2. The semiconductor device of claim 1, wherein the dielectric material cap has a topmost surface that is substantially coplanar with a topmost surface of the hard mask cap and a bottommost surface that is vertically offset, and located above, a bottommost surface of the hard mask cap.

3. The semiconductor device of claim 1, wherein the dielectric material cap has a first sidewall contacting one of the outermost sidewalls of the hard mask cap and a second sidewall contacting a sidewall of the first dielectric material pillar that separates the first CMOS cell from the second CMOS cell.

4. The semiconductor device of claim 1, wherein each of the first shared gate structure, the second shared gate structure, the first dielectric material pillar and the second dielectric material pillar is located directly on a surface of a backside interlayer dielectric (ILD) material of a backside ILD structure.

5. The semiconductor device of claim 1, wherein each complementary nanosheet field effect transistor of the first pair of complementary nanosheet field effect transistors and the second pair of complementary nanosheet field effect transistors has a first type source/drain (S/D) region and a second type S/D region.

6. The semiconductor device of claim 5, further comprising first inner spacers located adjacent to the first type S/D region, and second inner spacers located adjacent to the second type S/D region, wherein the first inner spacers are composed of a first spacer dielectric material having a first dielectric constant and the second inner spacers are composed of a second spacer dielectric material having a second dielectric constant which differs from the first dielectric constant.

7. The semiconductor device of claim 6, wherein the second dielectric constant is less than the first dielectric constant.

8. The semiconductor device of claim 7, wherein the first type S/D region is a drain region, and the second type S/D region is a source region.

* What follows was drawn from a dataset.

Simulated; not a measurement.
{"step": "BH2Cl* → BH2* + Cl*", "face": "Mo(110)", "about": "Part of a network of reactions for the thermal atomic layer deposition of Mo on itself. The slab was cut from the crystal at rev-vdW-DF2's lattice (a = 3.149 Å), and is 6.7 Å thick, with its lowest 50% of atoms held. In rev-vdW-DF2's tests of this slab with Cl, CO and an adatom, a finer k-mesh than the energies' moved an energy of adsorption by up to 0.03 eV (1.5%), a wider cell (where the site was the same) by 0.02 eV (0.8%), and more held layers by 0.02 eV (0.9%), where the percentages are of those energies' mean size. ", "method": "Plane-wave PAW DFT in our DFT code. rev-vdW-DF2 made the structures and vibrations, from starts that learned potentials proposed, and r²SCAN+rVV10, optB88-vdW and RPBE are single points on those structures. optB88-vdW is close kin to rev-vdW-DF2, so their agreement shows little, and RPBE has no dispersion, so it binds large fragments too weakly. A star marks what is adsorbed. Each fragment is alone in its cell on a clean face, where a film that grows is crowded and rough. Energies are electronic, with no zero-point energy unless they say so. The slab is Mo64, with its lowest 32 atoms held, in a cell of 1.12 nm² by 22.5 Å, with a dipole correction. Its k-mesh is 2×2 shifted for structures and 3×3 for energies, which are extrapolated from a Gaussian smearing of 0.2 eV. Each energy had a search for lower electronic states. rev-vdW-DF2's also tested for a magnet, and the other methods have spin only where it found one. Reactants and products are each at their lowest found, and apart, from runs that aren't among those timed here. Free molecules and solids were relaxed in rev-vdW-DF2 too, in cells and meshes of their own, and each method has one cutoff for them and the slab. Atoms count as bonded within 1.22 times the sum of their covalent radii plus 0.1 Å, and hollows of different stacking aren't told apart.", "search": "The learned potential PET-MAD began 18 scans and 40 guesses with the bonds half made, and refined the lowest, which it also tried at 24 other places. Another learned potential climbed from 32 copies of the lowest tops. DFT tried 2 of the lowest paths, and a lower one may exist. Moves between sites and conformers are taken to be faster than the step. One calculator jumped between all these structures, which is the likely cause of any warning on its trajectory's energy.", "known_errors": ["Against 15 barriers of small molecules on Ru, Rh, Ir and NiAl, derived from measurements (three are those of functionals that match molecular beams, one of them RPBE), the mean absolute error was 0.41 eV (46% of the mean size) in rev-vdW-DF2, 0.50 (55%) in r²SCAN+rVV10, 0.35 (39%) in optB88-vdW and 0.16 (18%) in RPBE. On average rev-vdW-DF2 put the 7 from the gas 0.56 eV (77%) too low, the 5 splittings on the surface 0.29 eV (31%) too low and the 3 recombinations 0.28 eV (22%) too high. In rev-vdW-DF2, 29 differences between them of over 0.2 eV (0.87 on average) were 58% off, and 86% had the right sign. So rev-vdW-DF2 missed our pass mark (0.2 eV and 25%, with differences under 50% off and 85% right in sign). RPBE met it. Trends between faces are barely tested. No measured case had a halogen, a precursor or a large ligand, or was on Mo or a silicide.", "A random 162 steps were searched again on PET-MAD alone, about three times as hard and from another seed. In rev-vdW-DF2 its top was over 0.1 eV lower (about 14% of a typical barrier) in 24, and that much higher in 11. Only 10 of the lower ones were converged saddles that lead to the products, and those were at most 0.5 eV lower.", "As a test of the program alone, VASP made r²SCAN+rVV10 single points on the same structures for 83 steps of smaller fragments without spin. Its barriers differed from our DFT code's by a mean 0.003 eV (0.5% of their mean size), and by at most 0.01."], "outcome": "The top is a saddle that was converged on DFT's forces, with a negative curvature along its mode. DFT relaxations from its two sides gave the structures before and after it.", "top_above_the_reactants_eV": {"rev-vdW-DF2": 0.14, "r²SCAN+rVV10": 0.14, "optB88-vdW": 0.14, "RPBE": 0.21, "range": "0.07 eV, 44% of their mean size (0.00 eV without RPBE)"}, "top_above_the_free_molecule_eV": {"rev-vdW-DF2": -2.59, "r²SCAN+rVV10": -2.83, "optB88-vdW": -2.47, "RPBE": -1.77, "range": "1.06 eV, 44% of their mean size (0.36 eV without RPBE)", "signs": "agree"}, "reaction_energy_eV": {"rev-vdW-DF2": -0.92, "r²SCAN+rVV10": -1.05, "optB88-vdW": -0.92, "RPBE": -0.82, "range": "0.23 eV, 25% of their mean size (0.13 eV without RPBE)", "signs": "agree"}, "rates": {"about": "By transition-state theory, at kT/h over the highest in free energy of the top and the two sides, with no tunnelling, diffusion or count of equivalent paths. Where two fragments meet, a constant is per site, and is to be multiplied by both coverages. The adsorbate's atoms vibrate harmonically on a rigid slab, with imaginary modes and those under 50 cm⁻¹ raised to that, which understates the entropy of what is loosely bound.", "°C": [200, 300, 400], "forward": {"rev-vdW-DF2_zero_point_change_to_the_top_eV": -0.03, "rev-vdW-DF2_prefactor_over_the_top_at_300_°C_per_s": "6.2e+12", "log10_rate_constant_per_s": {"rev-vdW-DF2": [11.5, 11.8, 12.0], "r²SCAN+rVV10": [11.6, 11.8, 12.0], "optB88-vdW": [11.6, 11.9, 12.1], "RPBE": [10.9, 11.3, 11.5], "range": [0.7, 0.6, 0.6], "range_without_RPBE": [0.1, 0.1, 0.1]}}, "backward": {"rev-vdW-DF2_zero_point_change_to_the_top_eV": 0.02, "rev-vdW-DF2_prefactor_over_the_top_at_300_°C_per_s": "3.8e+12", "log10_rate_constant_per_s": {"rev-vdW-DF2": [1.0, 3.0, 4.4], "r²SCAN+rVV10": [-0.3, 1.9, 3.5], "optB88-vdW": [1.1, 3.1, 4.5], "RPBE": [1.3, 3.3, 4.7], "range": [1.6, 1.4, 1.2], "range_without_RPBE": [1.4, 1.2, 1.0]}}, "from_the_gas": {"about": "Of an ideal gas that is trapped at every collision, and then either leaves or takes this step, on 15 sites a nm².", "collisions_per_site_and_s_at_10_Pa": [12000.0, 11000.0, 9700.0], "log10_chance_per_collision": {"rev-vdW-DF2": [0.0, 0.0, 0.0], "r²SCAN+rVV10": [0.0, 0.0, 0.0], "optB88-vdW": [0.0, 0.0, 0.0], "RPBE": [0.0, 0.0, 0.0], "range": [0.0, 0.0, 0.0], "range_without_RPBE": [0.0, 0.0, 0.0]}}}, "in_rev-vdW-DF2": {"apart": {"BH2Cl*": "B to 3 Mo; H to 1 Mo (×2); Cl to 1 Mo", "BH2*": "B to 4 Mo; H to 1 Mo (×2)", "Cl*": "Cl to 3 Mo"}, "along_the_path": {"before": {"eV_against_the_top_on_the_structures_mesh": -0.11, "parting_B1–Cl4_Å": 1.88, "bonded": "B to 3 Mo; H to 1 Mo (×2); Cl to 1 Mo"}, "top": {"eV_against_the_top_on_the_structures_mesh": 0.0, "parting_B1–Cl4_Å": 2.02, "bonded": "B to 3 Mo; H to 1 Mo; Cl to 2 Mo"}, "after": {"eV_against_the_top_on_the_structures_mesh": -0.66, "parting_B1–Cl4_Å": 4.28, "bonded": "B to 3 Mo; H to 1 Mo; Cl to 3 Mo"}}, "at_the_top": {"bonds_to_the_slab_Å": {"B1–Mo(s)": [2.29, 2.38, 2.57], "H3–Mo(s)": [1.94], "Cl4–Mo(s)": [2.51, 2.71]}, "own_bonds_Å": {"B1–H2": 1.22, "B1–H3": 1.28, "B1–Cl4": 2.02}, "bader_charge_e": -0.82, "bader_charges_e": {"B1": 0.83, "H2": -0.54, "H3": -0.52, "Cl4": -0.59}, "work_function_eV": {"clean": 4.84, "with_it": 4.71}, "d_band_centre_of_the_bonded_atoms_when_clean_eV": -0.21, "largest_move_of_a_slab_atom_Å": 0.11, "wavenumbers_cm-1": "23 116 187 245 331 348 547 724 839 1262 1935 2431", "structure_Å": "B1 0.00 0.00 1.75; H2 -0.63 0.70 2.52; H3 -0.23 -1.25 1.93; Cl4 1.95 0.06 2.25; Mo(s) -1.17 1.19 0.06; Mo(s) -0.26 -1.45 0.00; Mo(s) 1.53 1.19 0.05; Mo(s) 2.56 -1.42 0.07"}}, "notes": ["No barrier was sought between the gas and its adsorbed state."], "doubts": ["Some of these results are doubtful; see the notes after them."], "notes_on_the_results": {"doubts": ["On a rigid slab the saddle has no imaginary mode, so its lowest one is left out of the rates."]}, "run_times": ["a search for a fragment's poses with the learned potential PET-MAD (68 atoms): 131 s on 16 vCPUs (AMD EPYC).", "a search for a step's saddles with the learned potential PET-MAD (68 atoms): 755 s on 16 vCPUs (AMD EPYC).", "rev-vdW-DF2 search for a saddle and its ends in our DFT code, with the learned potential PET-MAD choosing the steps (68 atoms): 1,216 s on 16 vCPUs (AMD EPYC).", "rev-vdW-DF2 relaxation of a slab in our DFT code (64 atoms): 29 s on 16 vCPUs (AMD EPYC).", "rev-vdW-DF2 single point on a slab in our DFT code, with a search for lower electronic states, 3 runs (64 to 68 atoms): 19 to 311 s each on 16 vCPUs (AMD EPYC).", "r²SCAN+rVV10 single point on a slab in our DFT code, with a search for lower electronic states, 2 runs (64 to 68 atoms): 123 to 162 s each on 16 vCPUs (AMD EPYC).", "optB88-vdW single point on a slab in our DFT code, with a search for lower electronic states, 2 runs (64 to 68 atoms): 37 to 47 s each on 16 vCPUs (AMD EPYC).", "RPBE single point on a slab in our DFT code, with a search for lower electronic states, 2 runs (64 to 68 atoms): 32 to 53 s each on 16 vCPUs (AMD EPYC).", "searches for saddles and their ends with a learned potential, and not DFT (68 atoms): 18 s on one shared H100.", "rev-vdW-DF2 force constants of an adsorbate by finite differences in our DFT code (68 atoms): 349 s on 16 vCPUs (AMD EPYC)."]}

9. The semiconductor device of claim 7, wherein the dielectric material cap is composed of the second spacer dielectric material.

10. The semiconductor device of claim 7, wherein the dielectric material cap is composed of the first spacer dielectric material.

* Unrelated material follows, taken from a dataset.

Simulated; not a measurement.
{"formula": "Rb2LiAlBi2", "space_group": "Ibam", "property": "spin–orbit splittings at the band edges", "method": {"name": "r²SCAN with spin–orbit coupling", "program": "dft", "known_error": "In our tests on 11 semiconductors with no atom heavier than tellurium, r²SCAN's split-off energies were typically 5% under the measured ones (in Carrier and Wei, arXiv:cond-mat/0403409), while its gaps are usually too narrow, and its spin splittings have had only one test against measurement (Sakano et al., arXiv:1205.3005)."}, "notes": ["The bands, and so the gap, were made self-consistent with spin–orbit coupling, with no atom moved.", "The crystal has an inversion, which with time reversal keeps every level twofold, so no band's spins are split.", "Coordinates of k are in the reciprocal axes of the conventional cell.", "The remaining notes are on the crystal's structure and ground state.", "The ground state's two gaps alone don't show whether spin–orbit coupling has inverted the bands.", "Without spin–orbit coupling, the gap in r²SCAN+rVV10 of a compound of Pb, Bi or Po can be far wider than the real one, as it is in PbTe and Bi₂Te₃.", "With spin–orbit coupling a gap in r²SCAN+rVV10 is usually too narrow, unless the bands are inverted, so it needn't be nearer the real one than the gap without."], "caution": "Some of these results are doubtful; see the notes after them.", "values": {"r²SCAN_gap_without_the_coupling_eV": 1.07, "r²SCAN_gap_with_the_coupling_eV": 0.54, "valence_top_at": "zone-boundary point k = (0, 1, 0)", "conduction_bottom_at": "Γ", "valence_spin_splitting_meV": 0, "valence_spin_splitting_coefficient_α_eV_Å": 0, "conduction_spin_splitting_meV": 0, "conduction_spin_splitting_coefficient_α_eV_Å": 0}, "structure": {"cell": {"a": 6.965, "b": 16.6, "c": 6.958}, "sites": [["Rb", "8j", 0.2332, 0.17, 0], ["Li", "4a", 0, 0, 0.25], ["Al", "4b", 0.5, 0, 0.25], ["Bi", "8j", 0.2282, 0.4065, 0]], "relaxed_in": "r²SCAN+rVV10", "starting_structure": "a calculated one, made by putting other elements into a structure from the Materials Project or the Crystallography Open Database and relaxing it with the learned potential PET-OMat"}, "ground_state": {"method": "r²SCAN+rVV10", "program": "dft", "energy_above_hull_meV_per_atom": 0, "magnetic_order": "none"}, "notes_on_the_results": {"notes": ["In so narrow a gap the coupling may have inverted the bands, which this calculation doesn't check.", "Without the coupling, neither edge is a threefold level that lies clear of the other bands, so no split-off energy is given."]}, "run_times": {"this_property": ["r²SCAN single point, 2 runs (12 atoms): 8 s (32 k-points) and 10 s (120 k-points) on 4 vCPUs (Intel Xeon).", "r²SCAN single point with band energies (12 atoms, 32 k-points, bands at 60 k-points): 8 s on 16 vCPUs (Intel Xeon).", "r²SCAN single point with band energies, 2 runs (12 atoms, 32 k-points): 12 s (bands at 15 k-points) and 13 s (bands at 29 k-points) on 4 vCPUs (Intel Xeon).", "r²SCAN+SOC single point with band energies (12 atoms, 32 k-points, with a search for the band edges): 3.8 min on 16 vCPUs (AMD EPYC).", "Together these used 66 vCPU-minutes."]}}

11. The semiconductor device of claim 5, further comprising a frontside back-end-on-the-line (BEOL) structure electrically connected to the first type S/D region by a frontside source/drain contact structure.

12. The semiconductor device of claim 11, further comprising a frontside gate contact structure electrically connecting each of the first shared gate structure and the second shared gate structure to the frontside BEOL structure.

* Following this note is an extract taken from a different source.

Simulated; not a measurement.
{"series": "The ions of AgClL (L neutral), in the gas", "what_changes": "the ligand L", "about": "These values are gathered from the members' own records, and the series may have further members that aren't given here. A pair of members is compared in the methods that have both. The methods disagree on it if two put it in opposite orders, each by more than any stated margin, and it's otherwise too close to tell if one is within that margin. Signs are counted likewise. A percentage is null where the mean size is within the margin. Agreement between methods doesn't show that they're right.", "quantities": [{"quantity": "the vertical ionisation energy, in eV", "methods_and_checks": ["Single points in PySCF, in a triple-zeta basis with diffuse functions (quadruple zeta for CCSD(T)), on ωB97X-D3(BJ) structures, with a shared spin–orbit shift and, unless the value is vertical, zero-point energy. A member may never have been made. The check that follows covers only the members that are marked as within it. On 24 measured vertical ionisation energies of transition metals' compounds (d⁰ and d¹⁰ halides and oxides, metallocenes and two carbonyls), ωB97M-V is off by a mean of 0.22 eV (2.3%), which passes the limit of 5% that was set beforehand, as do its trends."], "members": [{"member": "AgCl(C2H4) (L = C2H4, ethylene)", "ωB97M-V": 9.5, "PBE0-D3(BJ)": 9.44, "r²SCAN-D4": 9.45, "B2GP-PLYP-D3(BJ)": 9.48, "CCSD(T)": 9.54}, {"member": "AgCl(CO) (L = CO, carbonyl)", "ωB97M-V": 9.93, "PBE0-D3(BJ)": 9.92, "r²SCAN-D4": 9.99, "B2GP-PLYP-D3(BJ)": 9.92, "CCSD(T)": 9.94}, {"member": "AgCl(N2) (L = N2, dinitrogen)", "ωB97M-V": 9.77, "PBE0-D3(BJ)": 9.76, "r²SCAN-D4": 9.8, "B2GP-PLYP-D3(BJ)": 9.78, "CCSD(T)": 9.82}, {"member": "AgCl(CNMe) (L = CNMe, methyl isocyanide)", "ωB97M-V": 9.15, "PBE0-D3(BJ)": 9.08, "r²SCAN-D4": 9.07, "B2GP-PLYP-D3(BJ)": 9.12, "CCSD(T)": 9.17}, {"member": "AgCl(PH3) (L = PH3, phosphine)", "ωB97M-V": 9.42, "PBE0-D3(BJ)": 9.34, "r²SCAN-D4": 9.36, "B2GP-PLYP-D3(BJ)": 9.39, "CCSD(T)": 9.45}, {"member": "AgCl(PMe3) (L = PMe3, trimethylphosphine)", "ωB97M-V": 9.02, "PBE0-D3(BJ)": 8.86, "r²SCAN-D4": 8.72, "B2GP-PLYP-D3(BJ)": 8.98}, {"member": "AgCl(NH3) (L = NH3, ammine)", "ωB97M-V": 9.17, "PBE0-D3(BJ)": 9.09, "r²SCAN-D4": 9.06, "B2GP-PLYP-D3(BJ)": 9.17, "CCSD(T)": 9.23}], "agreement": {"margin": 0.05, "all methods": {"on_each_member's_sign": {"agree": 7, "disagree": 0}, "on_each_pair's_order": {"agree": 20, "disagree": 0, "too_close_to_tell": 1}}, "PBE0-D3(BJ) against ωB97M-V": {"on_each_member's_sign": {"agree": 7, "disagree": 0}, "on_each_pair's_order": {"agree": 20, "disagree": 0, "too_close_to_tell": 1}, "mean_difference": -0.0671, "mean_absolute_difference_as_percent_of_the_mean_size": 0.7, "mean_absolute_difference_in_changes_between_members_as_percent_of_their_mean_size": 14.2}, "r²SCAN-D4 against ωB97M-V": {"on_each_member's_sign": {"agree": 7, "disagree": 0}, "on_each_pair's_order": {"agree": 20, "disagree": 0, "too_close_to_tell": 1}, "mean_difference": -0.0729, "mean_absolute_difference_as_percent_of_the_mean_size": 1.0, "mean_absolute_difference_in_changes_between_members_as_percent_of_their_mean_size": 32.3}, "B2GP-PLYP-D3(BJ) against ωB97M-V": {"on_each_member's_sign": {"agree": 7, "disagree": 0}, "on_each_pair's_order": {"agree": 20, "disagree": 0, "too_close_to_tell": 1}, "mean_difference": -0.0171, "mean_absolute_difference_as_percent_of_the_mean_size": 0.2, "mean_absolute_difference_in_changes_between_members_as_percent_of_their_mean_size": 5.3}, "CCSD(T) against ωB97M-V": {"on_each_member's_sign": {"agree": 6, "disagree": 0}, "on_each_pair's_order": {"agree": 14, "disagree": 0, "too_close_to_tell": 1}, "mean_difference": 0.035, "mean_absolute_difference_as_percent_of_the_mean_size": 0.4, "mean_absolute_difference_in_changes_between_members_as_percent_of_their_mean_size": 6.1}}}, {"quantity": "the adiabatic ionisation energy, in eV", "methods_and_checks": ["Single points in PySCF, in a triple-zeta basis with diffuse functions (quadruple zeta for CCSD(T)), on ωB97X-D3(BJ) structures, with a shared spin–orbit shift and, unless the value is vertical, zero-point energy. A member may never have been made. The check that follows covers only the members that are marked as within it. On 23 measured adiabatic ionisation energies of transition metals' compounds (small oxides, carbonyls, Cp compounds and three monofluorides), ωB97M-V is off by a mean of 0.22 eV (2.9%), which passes the limit of 5% that was set beforehand, as do its trends."], "members": [{"member": "AgCl(C2H4) (L = C2H4, ethylene)", "ωB97M-V": 9.41, "PBE0-D3(BJ)": 9.4, "r²SCAN-D4": 9.45, "B2GP-PLYP-D3(BJ)": 9.41, "CCSD(T)": 9.48}, {"member": "AgCl(CO) (L = CO, carbonyl)", "ωB97M-V": 9.77, "PBE0-D3(BJ)": 9.84, "r²SCAN-D4": 9.97, "B2GP-PLYP-D3(BJ)": 9.81, "CCSD(T)": 9.85}, {"member": "AgCl(N2) (L = N2, dinitrogen)", "ωB97M-V": 9.68, "PBE0-D3(BJ)": 9.72, "r²SCAN-D4": 9.81, "B2GP-PLYP-D3(BJ)": 9.72, "CCSD(T)": 9.76}, {"member": "AgCl(CNMe) (L = CNMe, methyl isocyanide)", "ωB97M-V": 9.08, "PBE0-D3(BJ)": 9.06, "r²SCAN-D4": 9.09, "B2GP-PLYP-D3(BJ)": 9.09, "CCSD(T)": 9.14}, {"member": "AgCl(PH3) (L = PH3, phosphine)", "ωB97M-V": 9.31, "PBE0-D3(BJ)": 9.28, "r²SCAN-D4": 9.32, "B2GP-PLYP-D3(BJ)": 9.3, "CCSD(T)": 9.37}, {"member": "AgCl(PMe3) (L = PMe3, trimethylphosphine)", "ωB97M-V": 8.66, "PBE0-D3(BJ)": 8.49, "r²SCAN-D4": 8.45, "B2GP-PLYP-D3(BJ)": 8.67}, {"member": "AgCl(NH3) (L = NH3, ammine)", "ωB97M-V": 9.14, "PBE0-D3(BJ)": 9.08, "r²SCAN-D4": 9.06, "B2GP-PLYP-D3(BJ)": 9.14, "CCSD(T)": 9.2}], "agreement": {"margin": 0.05, "all methods": {"on_each_member's_sign": {"agree": 7, "disagree": 0}, "on_each_pair's_order": {"agree": 20, "disagree": 0, "too_close_to_tell": 1}}, "PBE0-D3(BJ) against ωB97M-V": {"on_each_member's_sign": {"agree": 7, "disagree": 0}, "on_each_pair's_order": {"agree": 20, "disagree": 0, "too_close_to_tell": 1}, "mean_difference": -0.0257, "mean_absolute_difference_as_percent_of_the_mean_size": 0.6, "mean_absolute_difference_in_changes_between_members_as_percent_of_their_mean_size": 19.6}, "r²SCAN-D4 against ωB97M-V": {"on_each_member's_sign": {"agree": 7, "disagree": 0}, "on_each_pair's_order": {"agree": 20, "disagree": 0, "too_close_to_tell": 1}, "mean_difference": 0.0143, "mean_absolute_difference_as_percent_of_the_mean_size": 1.0, "mean_absolute_difference_in_changes_between_members_as_percent_of_their_mean_size": 35.0}, "B2GP-PLYP-D3(BJ) against ωB97M-V": {"on_each_member's_sign": {"agree": 7, "disagree": 0}, "on_each_pair's_order": {"agree": 20, "disagree": 0, "too_close_to_tell": 1}, "mean_difference": 0.0129, "mean_absolute_difference_as_percent_of_the_mean_size": 0.2, "mean_absolute_difference_in_changes_between_members_as_percent_of_their_mean_size": 5.0}, "CCSD(T) against ωB97M-V": {"on_each_member's_sign": {"agree": 6, "disagree": 0}, "on_each_pair's_order": {"agree": 15, "disagree": 0}, "mean_difference": 0.0683, "mean_absolute_difference_as_percent_of_the_mean_size": 0.7, "mean_absolute_difference_in_changes_between_members_as_percent_of_their_mean_size": 3.3}}}, {"quantity": "the adiabatic electron affinity, in eV", "methods_and_checks": ["Single points in PySCF, in a triple-zeta basis with diffuse functions (quadruple zeta for CCSD(T)), on ωB97X-D3(BJ) structures, with a shared spin–orbit shift and, unless the value is vertical, zero-point energy. A member may never have been made. On 35 measured adiabatic electron affinities of transition metals' compounds (mostly oxides and carbonyls, with only two halides), ωB97M-V is off by a mean of 0.21 eV (9.9%), which passes the limit of 12% that was set beforehand, as do its trends. That is provisional, since 1 more, among the largest, hadn't ended."], "members": [{"member": "AgCl(C2H4) (L = C2H4, ethylene)", "ωB97M-V": 0.65, "PBE0-D3(BJ)": 0.78, "r²SCAN-D4": 0.84, "B2GP-PLYP-D3(BJ)": 0.67, "CCSD(T)": 0.66}, {"member": "AgCl(CO) (L = CO, carbonyl)", "ωB97M-V": 0.86, "PBE0-D3(BJ)": 1.01, "r²SCAN-D4": 1.05, "B2GP-PLYP-D3(BJ)": 0.83, "CCSD(T)": 0.82}, {"member": "AgCl(N2) (L = N2, dinitrogen)", "note": "AgCl(N2)⁻ has 1 stretched or broken Ag–N bond (4.07 Å). Without the long bond, its pieces are AgCl (Hirshfeld charge -0.96) and N2 (Hirshfeld charge -0.04). So this value isn't comparable with an intact ion's.", "ωB97M-V": 1.03, "PBE0-D3(BJ)": 1.07, "r²SCAN-D4": 1.04, "B2GP-PLYP-D3(BJ)": 1.02, "CCSD(T)": 1.07}, {"member": "AgCl(CNMe) (L = CNMe, methyl isocyanide)", "ωB97M-V": 0.57, "PBE0-D3(BJ)": 0.7, "r²SCAN-D4": 0.79, "B2GP-PLYP-D3(BJ)": 0.53, "CCSD(T)": 0.58}, {"member": "AgCl(PH3) (L = PH3, phosphine)", "ωB97M-V": 0.3, "PBE0-D3(BJ)": 0.46, "r²SCAN-D4": 0.52, "B2GP-PLYP-D3(BJ)": 0.29, "CCSD(T)": 0.32}, {"member": "AgCl(PMe3) (L = PMe3, trimethylphosphine)", "note": "In ωB97M-V the anion lies above the neutral and a free electron, so it's at best metastable.", "ωB97M-V": -0.11, "PBE0-D3(BJ)": -0.1, "r²SCAN-D4": -0.09, "B2GP-PLYP-D3(BJ)": -0.18}, {"member": "AgCl(NH3) (L = NH3, ammine)", "note": "AgCl(NH3)⁻ has 1 stretched or broken Ag–N bond (3.47 Å). Without the long bond, its pieces are AgCl (Hirshfeld charge -0.91) and NH3 (Hirshfeld charge -0.10). So this value isn't comparable with an intact ion's.", "ωB97M-V": 0.47, "PBE0-D3(BJ)": 0.56, "r²SCAN-D4": 0.59, "B2GP-PLYP-D3(BJ)": 0.47, "CCSD(T)": 0.5}], "agreement": {"margin": 0.05, "all methods": {"on_each_member's_sign": {"agree": 7, "disagree": 0}, "on_each_pair's_order": {"agree": 19, "disagree": 0, "too_close_to_tell": 2}}, "PBE0-D3(BJ) against ωB97M-V": {"on_each_member's_sign": {"agree": 7, "disagree": 0}, "on_each_pair's_order": {"agree": 21, "disagree": 0}, "mean_difference": 0.101, "mean_absolute_difference_as_percent_of_the_mean_size": 17.8, "mean_absolute_difference_in_changes_between_members_as_percent_of_their_mean_size": 15.0}, "r²SCAN-D4 against ωB97M-V": {"on_each_member's_sign": {"agree": 7, "disagree": 0}, "on_each_pair's_order": {"agree": 19, "disagree": 0, "too_close_to_tell": 2}, "mean_difference": 0.139, "mean_absolute_difference_as_percent_of_the_mean_size": 24.3, "mean_absolute_difference_in_changes_between_members_as_percent_of_their_mean_size": 23.3}, "B2GP-PLYP-D3(BJ) against ωB97M-V": {"on_each_member's_sign": {"agree": 7, "disagree": 0}, "on_each_pair's_order": {"agree": 21, "disagree": 0}, "mean_difference": -0.02, "mean_absolute_difference_as_percent_of_the_mean_size": 4.5, "mean_absolute_difference_in_changes_between_members_as_percent_of_their_mean_size": 7.8}, "CCSD(T) against ωB97M-V": {"on_each_member's_sign": {"agree": 6, "disagree": 0}, "on_each_pair's_order": {"agree": 15, "disagree": 0}, "mean_difference": 0.0117, "mean_absolute_difference_as_percent_of_the_mean_size": 3.9, "mean_absolute_difference_in_changes_between_members_as_percent_of_their_mean_size": 9.6}}}, {"quantity": "the peak of the total cross section for ionisation by electrons, in Å²", "methods_and_checks": ["The binary-encounter-Bethe (BEB) model, on Hartree–Fock orbitals from PySCF, with core potentials beyond Ne. On 1 measured peak cross section of a transition metal's compound, BEB is off by 0.30 Å² (2.0%), but that is too few to judge."], "members": [{"member": "AgCl(C2H4) (L = C2H4, ethylene)", "BEB": 13.4}, {"member": "AgCl(CO) (L = CO, carbonyl)", "BEB": 10.7}, {"member": "AgCl(N2) (L = N2, dinitrogen)", "BEB": 11.0}, {"member": "AgCl(CNMe) (L = CNMe, methyl isocyanide)", "BEB": 14.4}, {"member": "AgCl(PH3) (L = PH3, phosphine)", "BEB": 12.9}, {"member": "AgCl(PMe3) (L = PMe3, trimethylphosphine)", "BEB": 20.1}, {"member": "AgCl(NH3) (L = NH3, ammine)", "BEB": 12.1}]}, {"quantity": "the mean static electronic polarisability, in Å³", "methods_and_checks": ["ωB97M-V without its VV10 term, in PySCF, with all electrons in x2c-TZVPPall and diffuse functions. The polarisability is the electronic part alone, from the dipole in small static fields. The check that follows covers only the members that are marked as within it. On 16 measured polarisabilities (of hydrides, halides, three metallocenes and OsO4), ωB97M-V is off by a mean of 0.31 Å³ (3.6%), which passes the limit of 6% that was set beforehand, as do its trends."], "members": [{"member": "AgCl(C2H4) (L = C2H4, ethylene)", "ωB97M-V": 10.2}, {"member": "AgCl(CO) (L = CO, carbonyl)", "ωB97M-V": 8.47}, {"member": "AgCl(N2) (L = N2, dinitrogen)", "ωB97M-V": 8.26}, {"member": "AgCl(CNMe) (L = CNMe, methyl isocyanide)", "ωB97M-V": 11.4}, {"member": "AgCl(PH3) (L = PH3, phosphine)", "ωB97M-V": 10.6}, {"member": "AgCl(PMe3) (L = PMe3, trimethylphosphine)", "ωB97M-V": 16.2}, {"member": "AgCl(NH3) (L = NH3, ammine)", "ωB97M-V": 8.18}]}]}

13. The semiconductor device of claim 12, wherein the frontside gate contact structure is located above the second dielectric material pillar and is in contact with at least a portion of the topmost surface of the dielectric material cap.

14. The semiconductor device of claim 13, further comprising a carrier wafer located on the frontside BEOL structure.

15. The semiconductor device of claim 5, further comprising a VSS power rail electrically connected to the second type S/D region by a backside frontside source/drain contact structure.

16. The semiconductor device of claim 15, further comprising a backside interconnect structure located on a surface of the backside VSS power rail.

17. The semiconductor device of claim 16, further comprising a backside VDD power rail spaced apart from the backside VSS power rail and located on the backside interconnect structure.

18. The semiconductor device of claim 5, wherein in the direction parallel to the both the first shared gate structure and the second shared gate structure an outermost edge of each of the first inner spacers are substantially vertically aligned to one of the outermost edges of the hard mask cap and an outermost edge of each of the second inner spacers are substantially vertically aligned to another of the outermost edges of the hard mask cap.

19. The semiconductor device of claim 1, wherein the first dielectric material pillar has a topmost surface that is substantially coplanar with a topmost surface of the dielectric material cap and a topmost surface of the hard mask cap.

20. The semiconductor device of claim 19, wherein the first dielectric material pillar and the second dielectric material pillar are each composed of a same interlayer dielectric material.